Force majeure is related to the concept of an "act of God," meaning an event for which no party can be held accountable, such as a hurricane or a tornado. Force majeure also encompasses human actions, however, such as armed conflict. Generally speaking, for events to constitute force majeure, they must be unforeseeable, external to the parties of the contract, and unavoidable (irresistible). These concepts are defined and applied differently by different jurisdictions.

The concept of force majeure originated in French civil law and is an accepted standard in many jurisdictions that derive their legal systems from the Napoleonic Code. In common law systems such as the U.S. and the U.K., force majeure clauses are acceptable, but must be more explicit about the events that would trigger the clause.

The International Chamber of Commerce has attempted to clarify the meaning of force majeure (though force majeure is not included in Incoterms​) by applying a standard of "impracticability," meaning that it would be—if not necessarily impossible—unreasonably burdensome and expensive to carry out the terms of the contract.
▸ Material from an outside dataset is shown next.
DFT results

1. Ca2VO4 (space group I-42d): r2SCAN+U average spin moment ms per V site including the moments it induces 1 μ_B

The event that brings this situation about must be external to both parties, unforeseeable and unavoidable. It can be very difficult to prove these conditions, however, and most force majeure defenses fail in international tribunals.

In any jurisdiction, contracts containing specific definitions what of constitutes force majeure—ones that respond to local threats—will hold up better under scrutiny. Even in systems based on civil law, the application of the concept can be strictly limited. For example, say an avalanche destroys a supplier's factory in the French Alps, causing long shipment delays and leading the client to sue for damages. The supplier might employ a force majeure defense, arguing that the avalanche was an unforeseeable, external and irresistible event (the three tests applied by French law). Unless the contract specifically named an avalanche as removing the supplier's liability, the court may well decide that the supplier owes damages: French courts have deemed an event "foreseeable" because a similar event had occurred half a century before. Similarly, a war in a conflict-ridden zone might not be "unforeseeable"; nor might currency controls in struggling economy or a flood in a frequently-affected area. 

In general, force majeure is in tension with the concept of "pacta sunt servanda" (agreements must be kept), a key concept in civil and international law with analogs in common law. It is not supposed to be easy to escape contractual liability, and proving that events were unforeseeable, for example, is onerous by design.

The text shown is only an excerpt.